§ **Action item**:
Start at the top line and retype the data exactly through to the end.

§ **Available data**:

Start of Block

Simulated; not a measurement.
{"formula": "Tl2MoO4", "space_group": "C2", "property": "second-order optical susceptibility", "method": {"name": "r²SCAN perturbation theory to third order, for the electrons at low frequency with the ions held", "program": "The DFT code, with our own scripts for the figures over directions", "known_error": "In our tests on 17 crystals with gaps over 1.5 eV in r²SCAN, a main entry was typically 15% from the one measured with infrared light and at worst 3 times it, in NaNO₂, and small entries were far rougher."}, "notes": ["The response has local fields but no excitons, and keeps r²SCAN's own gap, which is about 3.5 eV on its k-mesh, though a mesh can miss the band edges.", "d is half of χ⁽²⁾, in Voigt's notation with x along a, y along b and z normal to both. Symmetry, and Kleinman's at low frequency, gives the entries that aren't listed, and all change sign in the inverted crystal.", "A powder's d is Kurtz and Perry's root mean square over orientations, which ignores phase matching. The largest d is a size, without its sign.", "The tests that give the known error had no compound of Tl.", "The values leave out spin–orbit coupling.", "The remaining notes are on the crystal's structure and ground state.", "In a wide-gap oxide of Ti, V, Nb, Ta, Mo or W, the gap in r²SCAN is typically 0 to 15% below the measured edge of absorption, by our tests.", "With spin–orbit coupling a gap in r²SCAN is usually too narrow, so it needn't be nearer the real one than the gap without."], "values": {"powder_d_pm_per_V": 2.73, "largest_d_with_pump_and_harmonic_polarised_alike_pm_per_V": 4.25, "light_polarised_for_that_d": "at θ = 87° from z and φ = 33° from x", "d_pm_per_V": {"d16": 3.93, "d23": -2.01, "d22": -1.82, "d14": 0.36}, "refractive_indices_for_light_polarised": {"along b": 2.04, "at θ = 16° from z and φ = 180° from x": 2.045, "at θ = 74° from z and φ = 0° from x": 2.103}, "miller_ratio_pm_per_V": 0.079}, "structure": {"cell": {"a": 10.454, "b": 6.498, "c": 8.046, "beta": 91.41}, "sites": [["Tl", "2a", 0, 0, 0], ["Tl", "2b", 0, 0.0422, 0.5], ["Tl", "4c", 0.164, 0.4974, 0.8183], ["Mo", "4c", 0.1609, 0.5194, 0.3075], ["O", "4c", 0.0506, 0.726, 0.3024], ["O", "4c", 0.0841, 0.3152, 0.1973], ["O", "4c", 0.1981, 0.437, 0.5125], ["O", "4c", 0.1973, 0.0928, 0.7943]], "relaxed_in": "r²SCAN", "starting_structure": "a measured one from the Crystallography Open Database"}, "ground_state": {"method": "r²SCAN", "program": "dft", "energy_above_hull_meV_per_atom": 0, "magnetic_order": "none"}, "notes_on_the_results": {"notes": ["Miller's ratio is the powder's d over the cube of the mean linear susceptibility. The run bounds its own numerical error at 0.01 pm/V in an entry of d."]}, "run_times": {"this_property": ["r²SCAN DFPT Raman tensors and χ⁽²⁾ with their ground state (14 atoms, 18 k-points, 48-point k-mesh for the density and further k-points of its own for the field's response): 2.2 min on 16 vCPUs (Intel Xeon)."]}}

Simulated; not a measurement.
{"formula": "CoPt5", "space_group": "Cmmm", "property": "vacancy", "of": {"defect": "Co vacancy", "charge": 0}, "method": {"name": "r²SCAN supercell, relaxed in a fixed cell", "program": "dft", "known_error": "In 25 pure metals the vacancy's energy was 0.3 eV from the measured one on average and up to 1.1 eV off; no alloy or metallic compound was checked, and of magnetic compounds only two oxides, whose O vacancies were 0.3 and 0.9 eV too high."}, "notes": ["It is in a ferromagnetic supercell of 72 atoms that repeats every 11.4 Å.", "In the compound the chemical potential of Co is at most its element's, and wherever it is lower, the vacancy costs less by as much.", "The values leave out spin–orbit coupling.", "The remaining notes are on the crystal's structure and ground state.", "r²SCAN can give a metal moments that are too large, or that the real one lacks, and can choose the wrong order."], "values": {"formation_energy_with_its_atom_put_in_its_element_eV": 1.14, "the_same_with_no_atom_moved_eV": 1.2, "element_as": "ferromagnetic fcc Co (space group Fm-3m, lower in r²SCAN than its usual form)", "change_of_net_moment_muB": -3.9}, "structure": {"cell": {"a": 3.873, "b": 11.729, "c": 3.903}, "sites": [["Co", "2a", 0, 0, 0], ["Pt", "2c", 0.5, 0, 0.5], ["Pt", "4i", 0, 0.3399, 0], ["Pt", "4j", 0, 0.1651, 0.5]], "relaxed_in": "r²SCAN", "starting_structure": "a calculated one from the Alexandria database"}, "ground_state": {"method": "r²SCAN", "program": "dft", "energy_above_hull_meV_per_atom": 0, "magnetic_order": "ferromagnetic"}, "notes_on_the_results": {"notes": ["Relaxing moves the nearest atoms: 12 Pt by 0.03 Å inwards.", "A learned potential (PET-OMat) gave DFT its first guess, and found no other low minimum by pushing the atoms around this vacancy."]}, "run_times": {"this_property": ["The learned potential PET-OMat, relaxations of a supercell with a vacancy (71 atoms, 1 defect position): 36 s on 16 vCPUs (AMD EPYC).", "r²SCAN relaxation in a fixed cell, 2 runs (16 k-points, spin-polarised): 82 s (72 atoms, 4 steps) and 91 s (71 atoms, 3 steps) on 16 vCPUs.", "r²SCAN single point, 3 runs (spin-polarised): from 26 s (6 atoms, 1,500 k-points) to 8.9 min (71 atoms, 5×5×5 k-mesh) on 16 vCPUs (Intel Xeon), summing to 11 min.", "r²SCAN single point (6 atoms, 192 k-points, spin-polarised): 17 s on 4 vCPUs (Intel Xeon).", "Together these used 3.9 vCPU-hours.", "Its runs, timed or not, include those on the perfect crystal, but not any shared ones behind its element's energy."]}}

End of Block

§ **Solution to this exercise**:
Simulated; not a measurement.
{"formula": "Tl2MoO4", "space_group": "C2", "property": "second-order optical susceptibility", "method": {"name": "r²SCAN perturbation theory to third order, for the electrons at low frequency with the ions held", "program": "The DFT code, with our own scripts for the figures over directions", "known_error": "In our tests on 17 crystals with gaps over 1.5 eV in r²SCAN, a main entry was typically 15% from the one measured with infrared light and at worst 3 times it, in NaNO₂, and small entries were far rougher."}, "notes": ["The response has local fields but no excitons, and keeps r²SCAN's own gap, which is about 3.5 eV on its k-mesh, though a mesh can miss the band edges.", "d is half of χ⁽²⁾, in Voigt's notation with x along a, y along b and z normal to both. Symmetry, and Kleinman's at low frequency, gives the entries that aren't listed, and all change sign in the inverted crystal.", "A powder's d is Kurtz and Perry's root mean square over orientations, which ignores phase matching. The largest d is a size, without its sign.", "The tests that give the known error had no compound of Tl.", "The values leave out spin–orbit coupling.", "The remaining notes are on the crystal's structure and ground state.", "In a wide-gap oxide of Ti, V, Nb, Ta, Mo or W, the gap in r²SCAN is typically 0 to 15% below the measured edge of absorption, by our tests.", "With spin–orbit coupling a gap in r²SCAN is usually too narrow, so it needn't be nearer the real one than the gap without."], "values": {"powder_d_pm_per_V": 2.73, "largest_d_with_pump_and_harmonic_polarised_alike_pm_per_V": 4.25, "light_polarised_for_that_d": "at θ = 87° from z and φ = 33° from x", "d_pm_per_V": {"d16": 3.93, "d23": -2.01, "d22": -1.82, "d14": 0.36}, "refractive_indices_for_light_polarised": {"along b": 2.04, "at θ = 16° from z and φ = 180° from x": 2.045, "at θ = 74° from z and φ = 0° from x": 2.103}, "miller_ratio_pm_per_V": 0.079}, "structure": {"cell": {"a": 10.454, "b": 6.498, "c": 8.046, "beta": 91.41}, "sites": [["Tl", "2a", 0, 0, 0], ["Tl", "2b", 0, 0.0422, 0.5], ["Tl", "4c", 0.164, 0.4974, 0.8183], ["Mo", "4c", 0.1609, 0.5194, 0.3075], ["O", "4c", 0.0506, 0.726, 0.3024], ["O", "4c", 0.0841, 0.3152, 0.1973], ["O", "4c", 0.1981, 0.437, 0.5125], ["O", "4c", 0.1973, 0.0928, 0.7943]], "relaxed_in": "r²SCAN", "starting_structure": "a measured one from the Crystallography Open Database"}, "ground_state": {"method": "r²SCAN", "program": "dft", "energy_above_hull_meV_per_atom": 0, "magnetic_order": "none"}, "notes_on_the_results": {"notes": ["Miller's ratio is the powder's d over the cube of the mean linear susceptibility. The run bounds its own numerical error at 0.01 pm/V in an entry of d."]}, "run_times": {"this_property": ["r²SCAN DFPT Raman tensors and χ⁽²⁾ with their ground state (14 atoms, 18 k-points, 48-point k-mesh for the density and further k-points of its own for the field's response): 2.2 min on 16 vCPUs (Intel Xeon)."]}}

Simulated; not a measurement.
{"formula": "CoPt5", "space_group": "Cmmm", "property": "vacancy", "of": {"defect": "Co vacancy", "charge": 0}, "method": {"name": "r²SCAN supercell, relaxed in a fixed cell", "program": "dft", "known_error": "In 25 pure metals the vacancy's energy was 0.3 eV from the measured one on average and up to 1.1 eV off; no alloy or metallic compound was checked, and of magnetic compounds only two oxides, whose O vacancies were 0.3 and 0.9 eV too high."}, "notes": ["It is in a ferromagnetic supercell of 72 atoms that repeats every 11.4 Å.", "In the compound the chemical potential of Co is at most its element's, and wherever it is lower, the vacancy costs less by as much.", "The values leave out spin–orbit coupling.", "The remaining notes are on the crystal's structure and ground state.", "r²SCAN can give a metal moments that are too large, or that the real one lacks, and can choose the wrong order."], "values": {"formation_energy_with_its_atom_put_in_its_element_eV": 1.14, "the_same_with_no_atom_moved_eV": 1.2, "element_as": "ferromagnetic fcc Co (space group Fm-3m, lower in r²SCAN than its usual form)", "change_of_net_moment_muB": -3.9}, "structure": {"cell": {"a": 3.873, "b": 11.729, "c": 3.903}, "sites": [["Co", "2a", 0, 0, 0], ["Pt", "2c", 0.5, 0, 0.5], ["Pt", "4i", 0, 0.3399, 0], ["Pt", "4j", 0, 0.1651, 0.5]], "relaxed_in": "r²SCAN", "starting_structure": "a calculated one from the Alexandria database"}, "ground_state": {"method": "r²SCAN", "program": "dft", "energy_above_hull_meV_per_atom": 0, "magnetic_order": "ferromagnetic"}, "notes_on_the_results": {"notes": ["Relaxing moves the nearest atoms: 12 Pt by 0.03 Å inwards.", "A learned potential (PET-OMat) gave DFT its first guess, and found no other low minimum by pushing the atoms around this vacancy."]}, "run_times": {"this_property": ["The learned potential PET-OMat, relaxations of a supercell with a vacancy (71 atoms, 1 defect position): 36 s on 16 vCPUs (AMD EPYC).", "r²SCAN relaxation in a fixed cell, 2 runs (16 k-points, spin-polarised): 82 s (72 atoms, 4 steps) and 91 s (71 atoms, 3 steps) on 16 vCPUs.", "r²SCAN single point, 3 runs (spin-polarised): from 26 s (6 atoms, 1,500 k-points) to 8.9 min (71 atoms, 5×5×5 k-mesh) on 16 vCPUs (Intel Xeon), summing to 11 min.", "r²SCAN single point (6 atoms, 192 k-points, spin-polarised): 17 s on 4 vCPUs (Intel Xeon).", "Together these used 3.9 vCPU-hours.", "Its runs, timed or not, include those on the perfect crystal, but not any shared ones behind its element's energy."]}}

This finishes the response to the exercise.